Susan Bender, who has worked with Zubin Mehta, Kurt Masur, Yuri Temirkanov, Simon Rattle. Phillippe Entremont and others, wrote a letter to the New York Times about the injustice that is being done to the Met’s musicians. She makes some valid points, not raised elsewhere. The Times wouldn’t publish the letter. So we will.
It’s not the fault of the unions
As we approach the deadline between the Met and their unions it is time for concerned opera lovers to weigh in on some of the issues that are currently haunting negotiations.
Grand Opera, as enjoyed by opera lovers at the Met, is the result of a collaboration of artistic entities that strive to do their collective best to present live performances of the highest caliber.
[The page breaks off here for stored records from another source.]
Simulation summary

Q: What does SevenNet-0+D3(BJ) (machine-learned potential) give for Rb3Al2GaBi3H3 (space group R3) (+2% uniaxial strain along [1-100])?
A: The average volume per atom is 28.7 Å³ per atom.

Q: What does DFT (PBEsol) give for Ta2NbB6 (space group P6/mmm)?
A: The average volume per atom is 9.0 Å³ per atom.

Task: estimate the DFT (PBEsol) result for NiAu7 (space group Fm-3m).
Answer: average volume per atom 16.2 Å³ per atom

Q: What does DFT-LDA give for HfTiGe4 (space group Amm2)?
A: The average volume per atom is 16.2 Å³ per atom.

Task: estimate the r²SCAN+D3(BJ) result for B2 RhAl (space group Pm-3m) (-2% uniaxial strain along [110]).
Answer: average volume per atom 12.9 Å³ per atom

Q: What does PET-OMat-S+D3(BJ) (machine-learned potential) give for LiTiRuP (space group F-43m)?
A: The average volume per atom is 12.2 Å³ per atom.

Task: estimate the r2SCAN meta-GGA result for Ta3Ga (space group P4/mmm).
Answer: average volume per atom 17.1 Å³ per atom

Q: What does LDA+U give for MgNdPtGe2 (space group I-4m2)?
A: The average volume per atom is 18.8 Å³ per atom.

Task: estimate the PET-OMAD-S (machine-learned potential) result for Ti2Zn5Ir (space group I4/mmm).
Answer: average volume per atom 14.2 Å³ per atom

Task: estimate the r²SCAN+rVV10 result for Se2S (space group C2) (+1% biaxial strain in the (010) plane) (remark: doubtful: it relaxed to a cell whose proportions differ from the given one's by over 8%).
Answer: average volume per atom 26.2 Å³ per atom

Q: What does HSE06+D3(BJ) give for Zr2SSe2Te (space group P3m1)?
A: The average volume per atom is 24.6 Å³ per atom.

Q: What does MACE-MPA-0 (machine-learned potential) give for Mg2CdNd (space group Fm-3m)?
A: The average volume per atom is 23.9 Å³ per atom.

Task: estimate the r²SCAN+rVV10 result for BaVO2H (space group P4/mmm).
Answer: average volume per atom 12.4 Å³ per atom

In experiments on HgTe (F-43m), the volume is 33.70 Å³/atom (diffraction).
Q: What does r2SCAN meta-GGA give for mercury telluride (space group F-43m)?
A: The average volume per atom is 35.6 Å³ per atom.

Q: What does MACE-MPA-0 (machine-learned potential) give for AgIn2AsS2 (space group I-4m2)?
A: The average volume per atom is 26.9 Å³ per atom.

Task: estimate the SevenNet-l3i5 (machine-learned potential) result for Y4Se3STe2 (space group C2).
Answer: average volume per atom 32.1 Å³ per atom

Q: What does rVV10 give for NiCoS2 (space group P-4m2)?
A: The average volume per atom is 16.7 Å³ per atom.

Q: What does HSE03 give for ZrTa (space group P4/nmm)?
A: The average volume per atom is 20.6 Å³ per atom.

Q: What does r2SCAN meta-GGA give for Li5PO (space group P4/mmm)?
A: The average volume per atom is 11.1 Å³ per atom.

Task: estimate the DFT (PBEsol) result for Be4Te3Se (space group Amm2) ((010) plane strained biaxially by +1%).
Answer: average volume per atom 21.9 Å³ per atom

Q: What does HSE06 hybrid DFT give for BaCaMo4O8 (space group Amm2)?
A: The average volume per atom is 11.7 Å³ per atom.

Q: What does rev-vdW-DF2 give for SrHgSn (space group P63mc) (-2% uniaxial strain along [0001])?
A: The average volume per atom is 29.6 Å³ per atom.

Task: estimate the HSE06 hybrid DFT result for Cu5Sn (space group R32).
Answer: average volume per atom 13.6 Å³ per atom

Q: What does r2SCAN meta-GGA give for Hf4CB3 (space group Pm-3m)?
A: The average volume per atom is 13.6 Å³ per atom.

Task: estimate the PET-OMat-S (machine-learned potential) result for TiCrSe2 (space group P-31m) (remark: doubtful: it relaxed to a cell whose proportions differ from the given one's by over 8%).
Answer: average volume per atom 18.1 Å³ per atom

Measurements on YCo3B2 (P6/mmm) find a volume of 11.11 Å³/atom (diffraction).
Q: What does revTPSS give for YCo3B2 (space group P6/mmm)?
A: The average volume per atom is 10.6 Å³ per atom.

Task: estimate the r²SCAN+D3(BJ) result for ScPt2Zn3 (space group P6/mmm) (-0.5% biaxial strain in the (0001) plane).
Answer: average volume per atom 15.7 Å³ per atom

Experimentally, unstrained SiO2 (P3121) has a volume of 12.58 Å³/atom (diffraction).
Q: What does AM05 give for silica (space group P6_322) (+2.4% strain applied along the [0001] axis)?
A: The average volume per atom is 16.3 Å³ per atom.

Q: What does SevenNet-0 (machine-learned potential) give for Ir3Cu (space group P4/mmm)?
A: The average volume per atom is 14.3 Å³ per atom.

Q: What does r²SCAN+SOC give for WMoRu5Ag (space group Amm2)?
A: The average volume per atom is 14.3 Å³ per atom.

Task: estimate the PET-OMat-S+D3(BJ) (machine-learned potential) result for TeBr3 (space group Cm) (P = 2 GPa).
Answer: average volume per atom 29.8 Å³ per atom

Measurements on KZnAs (P63/mmc) find a volume of 26.43 Å³/atom (diffraction).
Q: What does r2SCAN meta-GGA give for KZnAs (space group P63/mmc)?
A: The average volume per atom is 26.2 Å³ per atom.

Some years ago, when Peter Gelb, the General Manager of the Met, arrived at the opera company, he wanted to use HD Performances to provide subsidiary income which was meant to, supposedly, increase the public appreciation of the art form. Yet, HD performances, while
convenient, do not present the art form at its best.
Any opera lover can tell you – Opera is meant to be seen on a stage and heard live! It is to be experienced with the best singers in their respective roles and to be accompanied by the best orchestra to convey the musical intentions of the composer.
In some cases, composers were also involved in stagings and direction of productions. No great composer like Mozart, Verdi, Wagner or
Puccini ever intended for opera to be seen on a screen with vocal and orchestral scores limited to the speaker capability of a movie theater. Nor did they think that the director of the drama or a set designer should take precedence over the music. Yet, this is what has happened over the past years to the fabulous Metropolitan Opera in New York.
I assert that these new productions were planned with the intention of increasing the income stream through the HD productions. Hopefully, a subsidiary aim was the thought that new productions will attract ticket buyers in the house. BUT to achieve these HD presentations action needs to be centralized and thus the action on the largest stage in the world has been contracted. To continue the income stream are we bound to a constant flow of new productions to provide it? Are any past HD productions going to be viewed again? Is there any income from that?
I wish that HD were as great a force for the current viewer. Instead, the viewer probably thinks that what he got for the price of a movie ticket is what they would get from a live performance. Nothing could be further from the truth. The sound quality cannot be imagined unless you have been in the opera house. Why else would performing arts institutions worldwide be so focused on acoustics.
So, I now ask, why is the Met spending all this money on new productions instead of directing it to the music making? The Orchestra of the Metropolitan Opera is one of the finest in the world. One should recognize that musicians are able to move on – in other words, get a job elsewhere. Singers enjoy singing with the Met Orchestra and Maestri enjoy conducting it. Likewise, the wonderful chorus and stagehands who can handle anything!!
What was wrong with the fabulous collection of Zeffirelli productions? The Tosca of today is a paltry substitute for the former production. Likewise La Traviata. We now have matching upholstery and costumes, surely not the atmosphere Verdi intended. I am frightened to think what the new Der Rosenkavalier will look like.
Really, the people in charge of what is going on at the Met need to get their heads on straight. It’s simple math. If they have overspent on HD then try cutting the number of new productions. If the contractual obligations prevent that right now, then set a time limit and cut new productions after that. Perhaps, the Met could allow those of us who attend the Opera a chance to choose which productions we would like to see. So, you could have a series of old productions and a couple of the new productions. If the previous union obligations need to be changed then that is a separate negotiation. It is not the unions of the orchestra, chorus, and stage hands etc that spent the money on new productions. It was the management that made those decisions. How many more new productions are we going to see? Are the current HD productions able to provide income stream or, are we only going to continue repeating the formula of new productions each season?
Unfortunately, ego is winning the battle at the Met right now and it’s time for Peter Gelb and the board to choose – what is our Met going to be in the next 10 years. A Hollywood studio or the home of the greatest opera company in the world? It’s time to pay the artists and the production team what they deserve and keep putting on great opera.